Decide whether to renew or sell a TV series
Company: Capital One
Role: Data Scientist
Category: Analytics & Experimentation
Difficulty: Medium
Interview Round: Technical Screen
You are advising the CEO of a streaming TV company about a 2‑year contract decision for two series: Show A ("The Analyst") and Show B ("Shark Bank"). Answer all parts precisely.
Given/assumptions:
- Horizon: 2 years.
- Net incremental profit contributions (after all production, marketing, residuals, and distribution costs) expected over the next 2 years: Show A = $0 total; Show B = $22,000,000 total.
- If Show A is sold today, the platform is expected to lose 1,500,000 viewers; each viewer is worth $32 in 2‑year incremental value to the platform (subscription uplift + ads + cross‑sell). Assume the $32 is the 2‑year present value unless otherwise stated.
- If not sold, both shows continue as planned with the above contributions (assume no other changes unless you state them).
- Discount rate: 10% annually. If you need to allocate a total 2‑year figure by year and no split is provided, assume an even split realized at the end of each year.
Tasks:
1) List and prioritize the top 8 quantitative and qualitative factors you would evaluate before renewing a new 2‑year contract for Show A, and specify the exact metric and data you would use for each (e.g., incremental subs retained, ad ARPU uplift, episode completion rate, churn reduction, contractual exit penalties, windowing/licensing options, cannibalization/halo on other shows, schedule risk). For each factor, state how you would estimate causal impact within 2 years.
2) Compute the 2‑year NPV of the stated net contributions for Show A and Show B under the 10% discount rate, assuming even end‑of‑year realization. Show your formulas and final NPVs.

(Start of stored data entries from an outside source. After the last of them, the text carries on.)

According to ML-HSE, BrF (space group Cmcm, #63) has an ε_inf of 3.61.
According to ML-r²SCAN+U, Ni3HfV3O11 (space group Cc, #9) has a predicted bandgap energy of 0.92 eV.
At the ML-r²SCAN+rVV10 with HSE06 band edges level, YTaO4(010) (M′-fergusonite type) covered by Fe(110) shows a φ_Bn of 1.14 eV.
According to ML-r²SCAN, Zn3Ir2Au (space group P4/mmm) has a ΔH_f of -0.24 eV per atom.
At the ML-r²SCAN level, SrYAgSe3 (space group Cmcm) shows a static dielectric constant of 16.7.
At the ML-r²SCAN level, LaY3CuAu3Si4 (space group P-6m2) shows a ΔH_f of -0.84 eV per atom.
At the ML-r²SCAN level, NaSrHfTaO6 (space group F-43m, #216) shows a G of 110 GPa.
At the ML-RPBE level, the (10-11) facet of Bi3Se4 (space group R-3, #148) shows an E_ads(C) from RPBE of 4.05 eV.
At the ML-r²SCAN level, a stack with a mixed oxide of cerium (75%) and tantalum (25%) between amorphous SiO2 and amorphous HfO2 (remark: a learned potential made the glass; this method failed a lab check; the HfO2 is largely crystalline) shows a ΔV_T of -0.473 V.
According to ML-r²SCAN, the (1 0 1) facet of LiTaS5 (space group P21/c, #14) has a specific surface energy of 0.16 J/m².
At the ML-r²SCAN+rVV10 with HSE06 band edges level, a cubic ErSb(100)/cubic Ag3PO4(100) stack (remark: this method failed a lab check; 4f levels left out) shows a φ_Bn of 0.22 eV.
At the ML-r²SCAN+rVV10 level, YFBr2 (space group Cmcm, #63) shows an incompressibility of 29.9 GPa.
At the ML-r²SCAN level, Te8Ru9O16 (space group P-6m2) shows an incompressibility of 118 GPa.
At the ML-r²SCAN+rVV10 with HSE06 band edges level, an orthorhombic YGe(001)/orthorhombic MgB4(100) stack (remark: this method failed a lab check) shows a φ_Bn of 0.94 eV.
At the ML-r²SCAN+rVV10 with HSE06 band edges level, a bcc W(110)/monoclinic HfSe3(001) stack (remark: this method failed a lab check) shows a φ_Bn of 0.01 eV.
According to ML-r²SCAN, Zr5ZnSn3 (space group Cmcm, #63) has a Drude plasma frequency of 2.63 eV.
According to ML-r²SCAN, InGeNbO6 (space group P42nm) has a conduction-band effective mass of 0.98 m_e.
At the ML-r²SCAN level, Nb3Sb (space group I-42m, #121) shows an incompressibility of 172 GPa.
At the ML-HSE level, Cu4Fe2O5 (space group Pc, #7) shows a predicted bandgap energy of 1.71 eV.
According to ML-r²SCAN+rVV10, SrYRbSe3 (space group P21/m, #11) (temp. 300 K) has a lattice thermal conductivity κ_l in the absence of isotopic disorder of 2.01 W/(m·K).
According to ML-r²SCAN+U, SrZnFe(AuO4)2(O2) (space group P-1, #2) has a conduction-band effective mass of 6.3 m_e.
According to ML-r²SCAN with HSE06's shift, a-S-Sb-Se (14 at.% Sb and 12 at.% Se, balance S) (remark: a learned potential made the glass; this method failed a lab check) has a predicted Tauc gap of 1.82 eV.
At the ML-r²SCAN with HSE06 band edges level, TaNi2 on a SiGe(110) substrate (remark: this method failed a lab check) shows a φ_Bn of 0.65 eV.
According to ML-r²SCAN+rVV10, ZrN(001) (rock salt type) covered by Os(0001) (remark: this method failed a lab check) has an ideal work of separation (W_sep) of 3.54 J/m².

3) Minimum sale price (base case): If the $32 per viewer is already a 2‑year present value, what is the minimum upfront sale price today that makes you economically indifferent to selling Show A now? Show your calculation.

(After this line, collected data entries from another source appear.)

Neural-network predictions for possibly hypothetical materials.

ML-r²SCAN+rVV10 gives bilayer GeI2 (remark: this method failed a lab check) a separation work of 0.20 J m⁻².
ML-r²SCAN+rVV10 predicts that bilayer CuC2Se2O6F6 (remark: this method failed a lab check) has a separation work of 0.20 J m⁻².
ML-r²SCAN+rVV10 predicts that bilayer NiC2N2Se2 (remark: this method failed a lab check) has a separation work of 0.23 J m⁻².
ML-r²SCAN+rVV10 predicts that bilayer Nb2Te (remark: this method failed a lab check) has a separation work of 0.52 J m⁻².
ML-r²SCAN+rVV10 gives bilayer PdAsS (remark: this method failed a lab check) a separation work of 0.46 J m⁻².
ML-r²SCAN+rVV10 gives bilayer ZrTe (remark: this method failed a lab check) a separation work of 0.49 J m⁻².
ML-r²SCAN+rVV10 predicts that bilayer Nb2CuTe4 (remark: this method failed a lab check) has a separation work of 0.41 J m⁻².
ML-r²SCAN+rVV10 predicts that bilayer RhTeCl (remark: this method failed a lab check) has a separation work of 0.29 J m⁻².
ML-r²SCAN+rVV10 predicts that bilayer ZrNbSe4 (remark: this method failed a lab check) has a separation work of 0.34 J m⁻².
ML-r²SCAN+rVV10 gives bilayer Na2Ge(OH)6 (remark: this method failed a lab check) a separation work of 0.45 J m⁻².
ML-r²SCAN+rVV10 gives bilayer Al3Te4 (remark: this method failed a lab check) a separation work of 0.24 J m⁻².
ML-r²SCAN+rVV10 predicts that bilayer TaPdSe4 (remark: this method failed a lab check) has a separation work of 0.36 J m⁻².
Learned estimates of DFT results for known or invented materials (not simulated directly).

crystal & symmetry & system & method & remark & result \\
\hline
Fe$_{3}$Pd$_{12}$Ag & P4/mmm & - & ML-r2SCAN meta-GGA & - & unscreened plasma frequency 5.2 eV \\
PdSiSb2 & I-42d & (211) surface & ML-r2SCAN+rVV10 & - & γ$_{surf}$ 0.7 J m⁻² \\
Fm-3m Cu(110) on Fdd2 PtF4(010) & - & - & ML-r2SCAN+rVV10 with HSE06 band edges & this method failed a lab check & n-type Schottky barrier 1.3 eV \\
cubic Pt (100) on top of cubic InP (110) & - & - & ML-r2SCAN+rVV10 & this method failed a lab check & separation work 3.2 J m⁻² \\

Learned estimates of DFT results for known or invented materials:

compound; symmetry; system; functional; ionization potential (IP) [eV]
CaGeO3; P-1; (001) surface, from the bulk band edges; ML-HSE06; 7.32
WSi2N4; R-3m; (0001) surface, from the bulk band edges; ML-r²SCAN; 5.09
K4V2O6Te2·3H2O; C2/c; (110) surface, from the bulk band edges; ML-r²SCAN; 5.31
Ta8Be5Sn8Ge2Pt11; P-1; (100)-oriented surface, from the bulk band edges; ML-r²SCAN; 4.88
BiNaRu2O8; P-1; (010) surface, from the bulk band edges; ML-r²SCAN; 5.79
AgCd2GaSe2Te2; Cm; (010)-oriented surface, from the bulk band edges; ML-HSE06; 5.43
CrNbO4 (chromium niobate); I41md; (100)-oriented surface, from the bulk band edges; ML-HSE06; 7.95
Bi2O3; Fdd2; (010) surface, from the bulk band edges; ML-HSE06; 5.62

4) Minimum sale price (timing variant): If instead the $32 per viewer is an undiscounted total paid 60% at end of Year 1 and 40% at end of Year 2, recompute the minimum upfront sale price using the 10% discount rate.

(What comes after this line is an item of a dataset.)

cubic C(111) with a cubic ZnSe(100) overlayer by ML-r2SCAN+rVV10 with HSE06 band edges => VBO (ZnSe − C) 0.55 eV
SiO$_2$(001) (I$\bar{4}$2d) with a cubic BaSnO$_3$(100) overlayer by ML-r2SCAN+rVV10 with HSE06 band edges => VBO (BaSnO$_3$ − SiO$_2$) 1.94 eV
cubic BeSe(110) with a tetragonal CuGaS$_2$(110) overlayer by ML-r2SCAN+rVV10 with HSE06 band edges => VBO (CuGaS$_2$ − BeSe) 0.30 eV
orthorhombic BaMgF$_4$(010) with a cubic Ge(100) overlayer by ML-r2SCAN+rVV10 with HSE06 band edges => VBO (Ge − BaMgF$_4$) 6.34 eV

5) Offer evaluation: Another company offers $60,000,000 upfront today to buy Show A. Provide a sell vs. keep recommendation with a clear decision rule. Include a sensitivity table or thresholds covering: viewer loss from 1.2M to 1.8M (step 0.1M) and LTV per viewer from $25 to $40 (step $5). Identify the break‑even frontier.
6) Spillover risk: Describe how you would test whether selling Show A changes Show B’s 2‑year contribution (e.g., halo or cannibalization). Outline a feasible measurement strategy (e.g., geo holdouts, staggered rollout, synthetic control) and what magnitude of spillover would overturn your base‑case recommendation.
7) Improve Show A profit if kept: Propose three concrete initiatives (e.g., release timing, episode count optimization, marketing reallocation, tiered licensing) with a back‑of‑the‑envelope incremental profit impact each and the KPIs you would track to verify uplift.
8) Additional information request: List the 10 most critical missing data points or contract terms you would seek before making a final decision (be specific about fields, time granularity, and acceptable data quality).